Installation view of 《Mods》 © Hapjungjigu

There are many ways to play with games. Some people simply play games as they are made, while others find pleasure in searching for the precarious boundaries of the given rules. Among them, some even take the act of modifying an already well-made game in strange ways as a form of play in itself. These are the people commonly called “modders.”

In games, “Mod” is an abbreviation of “Modification,” meaning correction, alteration, and so on. It refers to secondary creation that arbitrarily adds various elements to an officially distributed game or transforms existing ones. From early arcade game rooms to today’s internet-based gaming communities, such modding has established itself as a culture of playing games from outside the game.

Many gamers who desire the richness of gameplay itself or a certain kind of heterogeneity create mods themselves, expanding the narratives of existing games or varying their internal systems, transforming the given game into something entirely different.

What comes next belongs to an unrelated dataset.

["Ga", 0.8333, 0.6667, 0.115], ["Ga", 0.8333, 0.1667, 0.115], ["N", 0.1667, 0.6667, 0.1292], ["N", 0.3333, 1.0, 0.1292], ["N", 0.1667, 0.1667, 0.1292], ["N", 0.3333, 0.5, 0.1292], ["N", 0.5, 0.8333, 0.1292], ["N", 0.5, 0.3333, 0.1292], ["N", 0.6667, 0.6667, 0.1292], ["N", 0.8333, 1.0, 0.1292], ["N", 0.6667, 0.1667, 0.1292], ["N", 0.8333, 0.5, 0.1292], ["N", 0.0, 0.8333, 0.1292], ["N", 1.0, 0.3333, 0.1292], ["Ga", 0.1667, 0.6667, 0.1725], ["Ga", 0.3333, 1.0, 0.1725], ["Ga", 0.1667, 0.1667, 0.1725], ["Ga", 0.3333, 0.5, 0.1725], ["Ga", 0.5, 0.8333, 0.1725], ["Ga", 0.5, 0.3333, 0.1725], ["Ga", 0.6667, 0.6667, 0.1725], ["Ga", 0.8333, 1.0, 0.1725], ["Ga", 0.6667, 0.1667, 0.1725], ["Ga", 0.8333, 0.5, 0.1725], ["Ga", 0.0, 0.8333, 0.1725], ["Ga", 1.0, 0.3333, 0.1725], ["N", 0.0, 0.5, 0.1867], ["N", 0.1667, 0.8333, 0.1867], ["N", 0.0, 0.0, 0.1867], ["N", 0.1667, 0.3333, 0.1867], ["N", 0.3333, 0.6667, 0.1867], ["N", 0.3333, 0.1667, 0.1867], ["N", 0.5, 0.5, 0.1867], ["N", 0.6667, 0.8333, 0.1867], ["N", 0.5, 0.0, 0.1867], ["N", 0.6667, 0.3333, 0.1867], ["N", 0.8333, 0.6667, 0.1867], ["N", 0.8333, 0.1667, 0.1867], ["Ga", 0.0, 0.5, 0.23], ["Ga", 0.1667, 0.8333, 0.23], ["Ga", 0.0, 0.0, 0.23], ["Ga", 0.1667, 0.3333, 0.23], ["Ga", 0.3333, 0.6667, 0.23], ["Ga", 0.3333, 0.1667, 0.23], ["Ga", 0.5, 0.5, 0.23], ["Ga", 0.6667, 0.8333, 0.23], ["Ga", 0.5, 0.0, 0.23], ["Ga", 0.6667, 0.3333, 0.23], ["Ga", 0.8333, 0.6667, 0.23], ["Ga", 0.8333, 0.1667, 0.23], ["N", 0.1667, 0.6667, 0.2442], ["N", 0.3333, 1.0, 0.2442], ["N", 0.1667, 0.1667, 0.2442], ["N", 0.3333, 0.5, 0.2442], ["N", 0.5, 0.8333, 0.2442], ["N", 0.5, 0.3333, 0.2442], ["N", 0.6667, 0.6667, 0.2442], ["N", 0.8333, 1.0, 0.2442], ["N", 0.6667, 0.1667, 0.2442], ["N", 0.8333, 0.5, 0.2442], ["N", 0.0, 0.8333, 0.2442], ["N", 1.0, 0.3333, 0.2442], ["H", 0.3333, 1.0, 0.2668], ["H", 0.1667, 0.1667, 0.2668], ["H", 0.3333, 0.5, 0.2668], ["H", 0.5, 0.8333, 0.2668], ["H", 0.6667, 0.6667, 0.2668], ["H", 0.6667, 0.1667, 0.2668], ["H", 0.8333, 0.5, 0.2668], ["H", 0.0, 0.8333, 0.2668], ["H", 1.0, 0.3333, 0.2668], ["O", 0.3275, 0.864, 0.9118], ["Hf", 0.9709, 0.846, 0.9314], ["O", 0.734, 0.8879, 0.8506], ["O", 0.4987, 0.9751, 0.7747], ["N", 0.3355, 0.71, 0.6665], ["O", 0.9754, 0.732, 0.7707], ["O", 0.7603, 0.683, 0.845], ["O", 0.8445, 0.1812, 0.9585], ["O", 0.7648, 0.5247, 0.8879], ["O", 0.5283, 0.4225, 0.8401], ["O", 0.1777, 0.1635, 0.7109], ["N", 0.0893, 0.9793, 0.8915], ["Si", 0.363, 0.1147, 0.8384], ["Hf", 0.8384, 0.514, 0.9295], ["Si", 0.8408, 0.5972, 0.8566], ["N", 0.0037, 0.9146, 0.8138], ["O", 0.2645, 0.9372, 0.8336], ["O", 0.5583, 0.1222, 0.9182], ["Hf", 0.3644, 0.4429, 0.8238], ["Hf", 0.8001, 0.8152, 0.685], ["O", 0.9721, 0.1048, 0.8431], ["Hf", 0.0474, 0.6149, 0.7508], ["N", 0.0843, 0.1722, 0.7628], ["Si", 0.3612, 0.5855, 0.7525], ["O", 0.5659, 0.3536, 0.9181], ["O", 0.8266, 0.6598, 0.9566], ["Hf", 0.2121, 0.8989, 0.8795], ["Hf", 0.089, 0.7867, 0.8099], ["Hf", 0.3306, 0.251, 0.7494], ["N", 0.5074, 0.1748, 0.8172], ["Si", 0.0271, 0.3476, 0.6756], ["O", 0.0278, 0.4244, 0.8538], ["Hf", 0.6462, 0.9412, 0.7542], ["O", 0.1667, 0.354, 0.8062], ["O", 0.0102, 0.6884, 0.9139], ["O", 0.2146, 0.7781, 0.7753], ["O", 0.2559, 0.4043, 0.8635], ["O", 0.5658, 0.8758, 0.9056], ["O", 0.6933, 0.1465, 0.8614], ["Si", 0.493, 0.1164, 0.7824], ["O", 0.4292, 0.3597, 0.7852], ["N", 0.3251, 0.1684, 0.6632], ["N", 0.4825, 0.32, 0.7133], ["N", 0.3713, 0.1155, 0.876], ["Hf", 0.5089, 0.157, 0.6922], ["O", 0.8102, 0.8087, 0.9003], ["O", 0.5265, 0.0144, 0.6617], ["O", 0.8842, 0.236, 0.6597], ["N", 0.1713, 0.7149, 0.7158], ["O", 0.6789, 0.9459, 0.8019], ["Hf", 0.1601, 0.0056, 0.684], ["Hf", 0.8064, 0.7061, 0.75], ["O", 0.1445, 0.3362, 0.9602], ["Hf", 0.1793, 0.672, 0.9348], ["O", 0.0523, 0.5128, 0.6671], ["O", 0.4984, 0.651, 0.842], ["Hf", 0.9269, 0.8898, 0.8572], ["Hf", 0.6141, 0.7458, 0.8845], ["O", 0.1314, 0.8229, 0.9586], ["O", 0.8007, 0.6443, 0.6638], ["O", 0.3131, 0.9976, 0.7062], ["Si", 0.1803, 0.6891, 0.6795], ["Hf", 0.0402, 0.3316, 0.7728], ["O", 0.6408, 0.3265, 0.6629], ["Hf", 0.6491, 0.7411, 0.8105], ["O", 0.4911, 0.4717, 0.9597], ["Hf", 1.0, 0.3196, 0.9346], ["N", 0.7923, 0.4382, 0.8382], ["Hf", 0.5235, 0.8585, 0.6866], ["Hf", 0.3322, 0.8947, 0.7418], ["O", 0.6861, 0.3334, 0.9612], ["Hf", 0.6929, 0.4786, 0.6965], ["Si", 0.4665, 0.4324, 0.9256], ["O", 0.9116, 0.4042, 0.7545], ["O", 0.8885, 0.2769, 0.8091], ["Si", 0.1253, 0.4118, 0.8792], ["O", 0.1418, 0.8016, 0.6619], ["O", 0.1683, 0.3514, 0.6613], ["O", 0.4059, 0.1593, 0.9611], ["O", 0.9766, 0.9768, 0.9597], ["N", 0.2676, 0.1976, 0.8334], ["O", 0.7251, 0.9269, 0.7107], ["N", 0.1461, 0.5175, 0.9072], ["Hf", 0.2199, 0.1973, 0.8813], ["O", 0.5222, 0.5677, 0.9051], ["O", 0.1904, 0.5256, 0.7579], ["Si", 0.5451, 0.2295, 0.9423], ["O", 0.8165, 0.3397, 0.9082], ["O", 0.4377, 0.6063, 0.7856], ["O", 0.3123, 0.668, 0.9614], ["O", 0.5315, 0.9967, 0.7187], ["O", 0.7066, 0.2836, 0.7135], ["O", 0.6977, 0.595, 0.7882], ["Si", 0.4944, 0.9494, 0.9244], ["Hf", 0.095, 0.1218, 0.8085], ["N", 0.8178, 0.1432, 0.7504], ["O", 0.509, 0.9518, 0.9595], ["O", 0.3519, 0.46, 0.7307], ["O", 0.4931, 0.4882, 0.6621], ["O", 0.0237, 0.3003, 0.7094], ["N", 0.9757, 0.9679, 0.6637], ["O", 0.7171, 0.8131, 0.7657], ["O", 0.4401, 0.7454, 0.7368], ["O", 0.0495, 0.2526, 0.8953], ["O", 0.0254, 0.5585, 0.8041], ["Hf", 0.6637, 0.2898, 0.8796], ["O", 0.6758, 0.6431, 0.7132], ["Si", 0.9371, 0.4293, 0.8266], ["Hf", 0.9636, 0.0993, 0.725], ["Hf", 0.3459, 0.3532, 0.687], ["O", 0.8537, 0.5695, 0.7261], ["O", 0.9918, 0.5002, 0.9571], ["O", 0.3178, 0.3062, 0.9158], ["Si", 0.7663, 0.2652, 0.745], ["Hf", 0.7816, 0.0838, 0.8337], ["N", 0.3503, 0.0857, 0.7624], ["Hf", 0.6172, 0.3972, 0.8067], ["N", 0.0106, 0.7327, 0.8544], ["O", 0.6481, 0.8216, 0.6593], ["O", 0.9379, 0.8911, 0.7219], ["O", 0.647, 0.2547, 0.7699]]}, "definitions": "The barrier for holes is the channel's valence edge less the insulator's, and that for electrons is the insulator's conduction edge less the channel's. By our own rule, the glass's valence edge passes over one filled level for every 20 anions, which in oxides usually puts it 0.2 to 0.7 eV under the highest, and with nitrogen can put it further. Its conduction edge passes over up to as many empty levels that are spread over fewer than ten atoms.", "run_times": ["r²SCAN and HSE06 on the channel's crystal (4 atoms): 11 s on 16 vCPUs (Intel Xeon).", "melt, quench and vibrations of the glass with PET-MAD, 6 runs (104 atoms): 2,120 to 2,513 s each on 4 vCPUs (AMD EPYC).", "r²SCAN relaxation of the glass in the DFT code, 6 runs (104 atoms): 270 to 1,382 s each on 16 vCPUs (Intel Xeon).", "levels of the glass in the DFT code, once with HSE06 and twice with dielectric-dependent PBE0, 6 runs (104 atoms): 652 to 1,276 s each on 16 vCPUs (Intel Xeon).", "melt and quench of the insulator on the channel with PET-MAD, 10 runs (289 atoms): 601 to 1,875 s each on 16 vCPUs (AMD EPYC, Intel Xeon).", "r²SCAN relaxation of the stack in the DFT code, 10 runs (379 atoms): 541 to 1,577 s each on 16 vCPUs (Intel Xeon)."]}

In addition, as mods are shared through the web, they also open up opportunities to share another kind of common experience outside the game.

Installation view of 《Mods》 © Hapjungjigu

《Mods》 refers to this kind of gaming culture. 《Mods》 began as a movement by five visual art curators who love games more than art, attempting to translate games and all the things surrounding them from the standpoint of gamers, through each of their own perspectives, and to interweave them with issues of visual art.

Within the framework of contemporary visual art, which seems to accept everything but in fact has a firm fence, games have been easily defined as something outside and have been treated by being reduced to images of subculture or issues at the level of technology.

Could it be that the games appearing so frequently in contemporary art were in fact merely being consumed for some kind of purpose? A belated suspicion follows. Perhaps contemporary art itself is the subculture that has long since strayed far from the mainstream?

With this somewhat belated realization, 《Mods》 mods both games and art from both sides. As a kind of modder, the five curators and participants intervened in different layers inside and outside games, unfolding artistic works, artistic research, archiving, and more. Each project becomes a different mod, hacking both games and art in its own way.

Here at Hapjungjigu, we look forward to all kinds of bugs and glitches, various forms of wrong play, and misunderstandings and errors that will be created as the different mods operating together here become entangled with the users who will visit this place.